In 1977, the Wyoming legislature was the first in the country to permit individuals to create limited liability companies, or LLCs. An LLC combines the limited liability protections of a corporation with the pass-through federal taxation and flexibility of a partnership. Because of its status as the first state permitting the creation of LLCs, as well as the generous economic incentives provided by the state government, Wyoming is one of the major jurisdictions where individuals choose to create LLCs.
Limited Liability Protections
The major benefit to forming a Wyoming LLC is the protection of limited liability. If a general partnership were to incur debts and not have the assets to satisfy those debts, the debtors of a general partnership can hold the individual partners personally liable for any deficiency. The debtors of an LLC, however, cannot hold the individual members of an LLC personally liable for LLC debts in most instances. A person who invests in a Wyoming LLC, unlike a general partnership, does not face a significant risk of losing assets other than those invested in the LLC.
Federal Taxation Status
The other major benefit to forming a Wyoming LLC is the ability to elect federal tax status. The IRS taxes the profits of a corporation twice, once at the entity level and again on the corporation owner’s tax returns. However, the IRS allows LLC owners the option of electing to be taxed as a corporation, partnership or sole proprietorship. If taxed as either a partnership or sole proprietorship, LLC profits are not taxed at the entity level.

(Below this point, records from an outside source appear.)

At the DFT (LDA) level, 4H-CSi (P63mc, #186) (+1.2% shear strain between [1-100] and [0001]) shows a calculated direct band gap of 3.295 eV. When unstrained CSi (cubic, F-43m) is measured, the smallest direct gap is 6.0 eV (300 K).

At the DFT (PBEsol) level, orthorhombic CdHg3PbSe5 (Imm2, #44) (remark: doubtful: the gap is so narrow that the bands may be crossed or inverted) shows a calculated direct band gap of 0.134 eV.

At the B3LYP level, InAl4AsSb4 (Imm2) (on the lattice of GaAl4AsSb4) shows a calculated direct band gap of 2.158 eV.

At the RS-DDH level, orthorhombic O2SrZn (Cmcm, #63) shows a calculated direct band gap of 4.546 eV. As measured, O2SrZn (Pnma) has a band gap of 3.95 eV (nanostructure, optical absorption edge).

According to hybrid DFT (HSE06), orthorhombic CN4Si2 (Aea2, #41) (+1% uniaxial strain along [010], other dimensions held) has a calculated direct band gap of 5.847 eV, an energy relative to the unstrained structure of 1.985 meV per atom and a σ_uniaxial (tensile > 0) of 4.820 GPa.

According to DFT (r2SCAN), BaYAlO4 (Imma) has a calculated direct band gap of 3.320 eV.

At the hybrid DFT (HSE06) level, Ruddlesden-Popper O4Sr2Ti (I4/mmm, #139) (+3% shear strain between [110] and [001]) shows a calculated direct band gap of 3.688 eV, an energy relative to the unstrained structure of 2.847 meV per atom and a shear stress σs of 2.240 GPa.

According to DFT (LDA), trigonal HfSSe5Zr2 (P3m1, #156) has a calculated direct band gap of 0.863 eV.

At the hybrid DFT (HSE06) level, beta-Li3O4Ta (C2/c, #15) (at 2.5 GPa) shows a calculated direct band gap of 6.203 eV. In experiments on Li3O4Ta (C2/c) at ambient pressure, the smallest direct gap is 4.85 eV (diffuse reflectance).

At the HSEsol level, monoclinic Br4Cs2F2Ti (C2/m, #12) shows a calculated direct band gap of 2.749 eV and a median optical transition energy of 9.332 eV.

At the DD-RSH-CAM level, KRb2Ag3BiSb (R3m) shows a calculated direct band gap of 1.962 eV.

According to GW (G0W0 from r2SCAN), rhombohedral Pb4Se2SnTe3 (R-3m, #166) has a calculated direct band gap of 0.678 eV.

At the hybrid DFT (HSE06) level, rhombohedral CuF6Rb (R-3, #148) (remark: doubtful: two programs disagree under PBEsol) shows a calculated direct band gap of 2.926 eV.

At the DFT (r2SCAN) level, 4H-Ge (P63/mmc, #194) (+1.5% shear strain between [0001] and [11-20]) shows a calculated direct band gap of 0.222 eV.

At the DFT (PBEsol) level, wadsleyite-type O4SiZn2 (-1.5% biaxial strain in the (001) plane) shows a calculated direct band gap of 2.397 eV. Experimentally, unstrained O4SiZn2 (willemite, R-3) has a band gap of 5.4 eV.

According to r2SCAN+D3(BJ), orthorhombic C3H5N3O8 (Cmc21, #36) (-1.5% biaxial strain in the (001) plane) has a calculated direct band gap of 4.094 eV.

According to HISS, CH4N2S (P21/c) (at 2 GPa) has a calculated direct band gap of 6.002 eV and a hole eff. mass (directional harmonic avg.) of 2.126 m_e.

At the r2SCANh level, trigonal F6HfLiRb (P312, #149) shows a calculated direct band gap of 9.292 eV.

At the hybrid DFT (HSE06) level, tetragonal ordered Ga0.5Al0.5Se (I4/mcm, #140) shows a calculated direct band gap of 0.704 eV.

According to mTASK, black orthorhombic CsI3Pb (+1.5% biaxial strain in the (001) plane) has a calculated direct band gap of 4.066 eV.

According to DFT (LDA), trigonal Bi5S4SbTe5 (P3m1, #156) (remark: doubtful: the gap is so narrow that the bands may be crossed or inverted) has a calculated direct band gap of 0.097 eV.

At the HSE06@PBE level, monoclinic CdMg2O4Zn (Pm, #6) (+0.8% uniaxial strain along [100]) shows a calculated direct band gap of 2.950 eV.

According to hybrid DFT (HSE06), Sc3InAl2N6 (Amm2) (+2.4% uniaxial strain along [010], other dimensions held) has a calculated direct band gap of 1.903 eV, an energy relative to the unstrained structure of 6.002 meV per atom and a σ_uniaxial (tensile > 0) of 7.496 GPa.

According to DFT (r2SCAN), B1 BrLi has a calculated direct band gap of 5.931 eV. Experiment gives it a band gap of 7.6 eV (NaCl structure).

First-principles data

Calculations on LiAgIn2SeS3 (#1) with LAK (remark: doubtful: it includes the strain energy of another functional's geometry) yield a ΔE_f of -0.94 eV/atom.
Calculations on BaPdO3 (#12) with r2SCAN meta-GGA yield a lattice parameter a of 10.01 angstrom, a b-axis lattice constant of 5.702 angstrom, a unit-cell parameter c of 5.316 angstrom, a ρ_calc of 6.486 g/cm³, an average nearest-neighbor distance of 2.158 angstrom and a β (conventional cell) of 100.2 degrees.
Calculations on KCuO (#139) (ε_biax = +3% in the (001) plane) with SevenNet-l3i5 (machine-learned potential) (remark: without LO-TO splitting) yield a highest Γ-point phonon frequency of 547 cm^-1.
With HSE06 hybrid DFT, we obtain for Mg2NbN3 (C2/c) a volume of 12.2 Å3/atom.
With r²SCAN+D3(BJ), we obtain for strontium metatantalate (#12) a ΔE_f of -3.25 eV/atom.
Calculations on In2BNAs2 (P3m1) with r2SCAN meta-GGA yield a ΔE_f of -0.02 eV/atom.
With DFT-LDA, we obtain for RbZnP (#194) (remark: without LO-TO splitting) a highest Γ-point phonon frequency of 334 cm^-1.
In experiments on Zr3In (Pm-3m), the volume is 22.18 Å³/atom (diffraction). Calculations on Zr3In (P63/mmc) with WC yield a volume of 21.7 Å3/atom.
Calculations on K2Ag2ThS4 (#12) (uniaxial strain ε = +0.8% along [100]) with HSE06 hybrid DFT (remark: without LO-TO splitting) yield a highest Γ-point phonon frequency of 285 cm^-1.
With HSE06+D3(BJ), we obtain for Y3C2 (R-3m) a DOS within ~0.2 eV of E_F of 0.211 states/eV per atom.
Calculations on BiSbTe3 (#8) with DFT-LDA yield a volume of 32.8 Å3/atom.
Calculations on LiYPdGe (#216) with PET-OMat-S (machine-learned potential) yield a volume of 17.4 Å3/atom.
Calculations on TiNb2N3 (#186) with PET-OMAD-S (machine-learned potential) (remark: without LO-TO splitting) yield a highest Γ-point phonon frequency of 594 cm^-1.
Calculations on AsTe (#139) with DFT (PBEsol) yield a volume of 26.5 Å3/atom.
With PET-OMat-S (machine-learned potential), we obtain for Sc6RhP2 (#189) a ΔE_f of -0.90 eV/atom.
Calculations on ordered Sn0.125Si0.375Ge0.5 (#156) (P = 0.5 GPa) with r2SCAN meta-GGA yield a change in cell volume of -0.671 %.
Calculations on ordered Rb0.75K0.25I (#65) with SOGGA11-X yield a calculated bandgap energy of 6.15 eV.
Calculations on BaCaAuAs (F-43m) with PET-OMAD-S (machine-learned potential) yield a lowest zone-centre optic mode frequency (negative when imaginary) of 59.83 cm^-1, an average κ_L at 300 K of 0.546 W/(m·K) and an isotopically pure lattice thermal conductivity κ_pure at 300 K, averaged over x, y and z of 0.547 W/(m·K).
With HSE06 hybrid DFT, we obtain for CsRbTeF4Br2 (#119) (remark: doubtful) an electron effective mass of 0.67 mₑ.
Calculations on Sr2ThLi2Te5 (C2/m) with HSE06 hybrid DFT yield a calculated smallest direct gap of 1.728 eV and a harmonic mean of the directional hole effective masses of 0.422 mₑ.
With DFT (PBEsol), we obtain for Ag2SbOF5 (#44) a volume of 18.9 Å3/atom.
With HSE06 hybrid DFT, we obtain for BaSrCa2Bi2O (#107) a calculated bandgap energy of 1.17 eV.
Calculations on ordered Ge0.25Si0.75 (#12) (fixed SnSi3 cell) with HSE06 hybrid DFT yield a calculated smallest direct gap of 1.284 eV.
With rSCAN, we obtain for Cs2NaP (#194) a volume of 39.8 Å3/atom.
With DFT (PBEsol), we obtain for RaNaSF (P4/nmm) a harmonic mean of the directional hole effective masses of 1.005 mₑ, a modulus of rigidity (Hill average) of 21.16 GPa, an aggregate Young's modulus Y (VRH) of 54.12 GPa, a C11 of 79.48 GPa and a C12 of 18.27 GPa.
With DFT-LDA, we obtain for CoPt2Sn (#123) (remark: not the ground state) a net spin moment of 0.20 μ_B/atom.
Calculations on MoNiAl2 (#123) with HSE06 hybrid DFT yield a compression modulus of 179 GPa.
With DFT (PBEsol), we obtain for Pd3WSe5 (#146) a volume of 18.3 Å3/atom.
With r2SCAN meta-GGA, we obtain for RbK2InCl4 (#10) (ε_biax = -1.5% in the (001) plane) (remark: without LO-TO splitting) a highest Γ-point phonon frequency of 153 cm^-1.
With r²SCAN+SOC, we obtain for Ta4Au (Fmmm) (-1% biaxial strain in the (010) plane) a DOS within ~0.2 eV of E_F of 0.868 states/eV per atom.
With PET-OMat-S (machine-learned potential), we obtain for RbPN2 (Fd-3m) a volume of 13.4 Å3/atom.
Calculations on Sc3AsS2Se4 (#8) (uniaxial strain ε = +1.5% along [010]) with rVV10 yield a volume of 23.6 Å3/atom.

A Wyoming LLC allows individuals organizing an LLC to determine how they will run the LLC. When filing an articles of organization, an LLC organizer must disclose whether the day-to-day management of an LLC will be conducted by members or managers. LLC members are individuals with an ownership stake in the LLC, while LLC managers are employees without an ownership stake. A Wyoming LLC is flexible enough to accommodate single-owner businesses and multiple-owner businesses managed by employees.
Wyoming LLC Incentives
The state government provides a number of benefits to organizing as a Wyoming LLC. Wyoming does not assess any corporate state income tax or LLC franchise tax, and assesses an annual fee of only $50, as of December 2010, to file an annual report. Wyoming also does not assess any personal state income tax or inventory tax. Additionally, Wyoming’s sales tax is only 4 percent, with a 2 percent optional county sales tax, and also offers a sales and use tax exception for any manufacturing equipment. Wyoming’s tax burden is second lowest in the nation, according to the Wyoming Business Council.